The dataset contains 1,599 observations and 12 attributes related to the red variants of the Portuguese “Vinho Verde” wine. Each row describes the physicochemical properties of one bottle of wine. The first 11 independent variables display numeric information about these characteristics, and the last dependent variable reveals the quality of the wine on a scale from 0 (bad quality wine) to 10 (good quality wine) based on sensory data. Since the outcome variable is ordinal, I chose logistic regression, decision trees, and random forest classification algorithms to answer the following questions:
- Which machine learning algorithm will enable the most accurate prediction of wine quality from its physicochemical properties?
- What physicochemical properties of red wine have the highest impact on its quality?
For this project, I followed the following steps.
In this step, I import the dataset into the Rstudio and formated the outcome variable.

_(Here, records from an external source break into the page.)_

Formula & Symmetry & Case & Method & Remark & Result \\
\hline
Se6SnTaZr & Cm, no. 8 & in the unit cell of ZrTaSnS6 & r²SCAN+rVV10 & - & electronic density of states near the Fermi level (within about 0.2 eV) 0.214 states/eV per atom; shear modulus (VRH average) 38.61 GPa; Hill-averaged Young's modulus 98.12 GPa; ν (Hill average) 0.271 \\
Co2GaIr2Ti2Zn & P-4m2, no. 115 & - & vdW-DF-C09 & - & atomic volume 13.1 Å^3/atom \\
FeHf2Pb & Cmcm, no. 63 & - & PBEsol & - & atomic volume 19.1 Å^3/atom \\
Al4Co2NiRu & P4/mmm, no. 123 & -2.4% (100) biaxial strain & HSE06 & - & magnetization M 0.20 μB/atom \\
Hg2PbS2Se & Cmc2_1, no. 36 & - & PET-OMat-S (machine-learned potential) & - & atomic volume 30.8 Å^3/atom \\
CaNa2Se2 & P-3m1, no. 164 & in the unit cell of CaAg2Se2 & vdW-DF3-opt1 & - & theoretical bandgap 2.72 eV \\
LiO6Pb2Ru & I4/m, no. 87 & - & MACE-MPA-0 (machine-learned potential) & doubtful: it relaxed to a cell whose proportions differ from the given one's by over 8% & lowest q = 0 optical phonon frequency ν_opt (minus sign if imaginary) -109.3 cm⁻¹ \\
AgAs2CuN4 & I-4, no. 82 & - & MACE-MPA-0 (machine-learned potential) & - & lowest q = 0 optical phonon frequency ν_opt (minus sign if imaginary) 56.23 cm⁻¹ \\
H12MnO9Te & R3, no. 146 & 3 GPa & PBEsol & - & maximum local spin moment 4.410 μB \\
Bi3O9ScV2 & C2/m, no. 12 & - & PBEsol+DMFT & - & largest persistent d-electron local moment in the paramagnet 1.363 μB; maximum equal-time d-shell moment 1.954 μB; quasiparticle mass renormalisation 2.871 \\
GeORb & I4/mmm, no. 139 & - & MACE-MPA-0 (machine-learned potential) & doubtful: it relaxed to a cell whose proportions differ from the given one's by over 8% & lowest q = 0 optical phonon frequency ν_opt (minus sign if imaginary) -57.29 cm⁻¹ \\
Fe3Pd4 & R3, no. 146 & - & PBEsol & - & formation enthalpy 0.00 eV/atom \\
CPb2Sn & Ama2, no. 40 & +1.5% (001) biaxial strain & HSE06 & - & theoretical bandgap 0.00 eV \\
K2NiO4Pb & P2/m, no. 10 & - & CHGNet 0.3.0 (machine-learned potential) & - & shear modulus (VRH average) 34.29 GPa; Hill-averaged Young's modulus 90.05 GPa; ν (Hill average) 0.313; aggregate compressional wave velocity VP 4.671 km/s; aggregate shear-wave velocity VS 2.436 km/s; ΘD (elastic) 331.6 K \\
CO & Pnma, no. 62 & 0.5 GPa & rev-vdW-DF2 & - & median of the optical transition energies 10.06 eV \\
Sr3WO6 & C2/m & - & r2SCAN & - & theoretical Eg (direct) 3.577 eV \\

First, I developed a descriptive statistic analysis to examine the independent variables by studying the boxplots and histogram plots of each variable. Additionally, I analyzed the dependent variable by creating a frequency plot of the variable. Finally, perform a bivariate analysis to understand the relationship between the variables.
For this part of the project, I focused on finding and asses the missing and outliers values in the data. In other words, this step was to prepare the data for the prediction models.
The next step of the project was to develop three regression models that will be able to predict the dependent variable. First, I proceed to split the data into train and test set. Further, I train a logistic regression, decision tree, and random forest models.
Finally, the last step was to gather the essential variables from the model that reveal the highest accuracy.